#### Work order A:
What does the passage on the Qbox ground state calculation say on these points?
(i) How many atoms are in the SnO supercell?
(ii) To what value does the job script set OMP_NUM_THREADS?
(iii) What is the cell size in the z direction?
#### Work order B:
According to the passage on the Qbox ground state calculation, why could setting nrowmax=160 give a good partition size in this system? Explain in one to three sentences.

The JD algorithm (set wf_dyn JD) is more conservative than the PSDA algorithm, and it can be better when starting a ground state calculation in a large unit cell. The PSDA algorithm may then be used later in MD simulations when wave functions remain close to the ground state.

I have reproduced the problem you observed using 5 nodes on cori, assuming a 324-atom 9x9x1 supercell of SnO. Modifying the value of nrowmax and using the JD algorithm, I get the ground state calculation to converge.

I used the following job script:

Code: Select all

#!/bin/bash -l
#SBATCH -C haswell
#SBATCH -p debug
#SBATCH -N 10
#SBATCH --tasks-per-node=32
#SBATCH -t 00:30:00
#SBATCH --qos=premium
# default job name is job script file name
# To change job name, submit with: sbatch -n 64 -J jobname qbox_cori.job
module load qbox
echo $SLURM_JOB_NAME
exe=qb
export OMP_NUM_THREADS=2
infile=${SLURM_JOB_NAME}.i
outfile=${SLURM_JOB_NAME}.r
srun $exe $infile > $outfile
and the following Qbox input script:

Code: Select all

set nrowmax 160
sno324.sys
set ecut 60
set xc PBE
set wf_dyn JD
randomize_wf 
set scf_tol 1.e-8
run -atomic_density 0 50 10
save scratch_dir_path/gs.xml
Some other observations about this calculation:
1) Due to the presence of oxygen, it is necessary to use a larger plane wave cutoff. A value of 60 Ry would be recommended. The accuracy of your results should also be checked in a few cases with a larger ecut to confirm that it is sufficient.
2) Performance is usually better when the nrowmax parameter is comparable to the size of the Fourier grid (np2v) in the z-direction. In this system, with a cell size of 30 bohr in the z direction and ecut=60 Ry, the value of np2v is 160 (it can be grep'd from the output file). Therefore, a good partition size could be 160x1, or 160x2, or 160x3, etc. by setting nrowmax=160.

#### Source material:
ML estimates (not simulated directly).

formula & space group & system & method & formation energy [eV] \\
\hline
Sr2CuO3 & Immm & neutral Cu vacancy, Cu-rich & ML-DFT-r2SCAN & 1.80 \\
HfGeO4 & Cmc21 & neutral Ge vacancy, Ge-rich & ML-r²SCAN+rVV10 & 9.64 \\
CuLa2Te4 & Fd-3m & neutral vacant copper site (Va_{Cu}), Cu-rich & ML-r²SCAN+rVV10 & 0.76 \\
TbNiGe & I41md & neutral vacant terbium site (Va_{Tb}), Tb-rich & ML-DFT-r2SCAN & 4.63 \\
Li2Sr2Zn2SiTeSe2 & P-3m1 & neutral vacant tellurium site (Va_{Te}), Te-rich & ML-DFT-r2SCAN & 3.99 \\
ScPtGa & Pnma & neutral Ga vacancy, Ga-rich & ML-DFT-r2SCAN & 2.09 \\
beta-PrIr2Si2 & - & neutral vacant praseodymium site (Va_{Pr}), Pr-rich & ML-DFT-r2SCAN & 4.67 \\
Bi6NiO12 & P-1 & neutral O vacancy, O-rich & ML-DFT-r2SCAN & 0.35 \\
Ca3ZnCoO6 & C2/c & neutral Ca vacancy, Ca-rich & ML-r²SCAN+U & 8.97 \\
Sc2Rh3Ga & R-3m & neutral vacant scandium site (Va_{Sc}), Sc-rich & ML-DFT-r2SCAN & 3.14 \\
NiAuB & Pmmn & neutral vacant nickel site (Va_{Ni}), Ni-rich & ML-DFT-r2SCAN & 1.65 \\
HfTi2O6 & P1 & neutral vacant oxygen site (Va_{O}), O-rich & ML-r²SCAN+U & 5.47 \\
YSc12Ga6Rh36Se2 & R-3m & neutral vacant rhodium site (Va_{Rh}), Rh-rich & ML-DFT-r2SCAN & 0.29 \\
InFeO2 & R-3m & neutral vacant oxygen site (Va_{O}), O-rich & ML-DFT-r2SCAN & 3.82 \\
Ba2Nb4GaSi3 & P-4m2 & neutral Si vacancy, Si-rich & ML-DFT-r2SCAN & 3.22 \\
Ta4MnFe3N6 & P-1 & neutral vacant nitrogen site (Va_{N}), N-rich & ML-DFT-r2SCAN & 1.36 \\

#### Written answer A:
(i) 324 atoms
(ii) 2
(iii) 30 bohr

#### Written answer B:
Performance is usually better when nrowmax is comparable to the size of the Fourier grid (np2v) in the z-direction. In this system, with a cell size of 30 bohr in the z direction and ecut=60 Ry, np2v is 160, so setting nrowmax=160 matches it.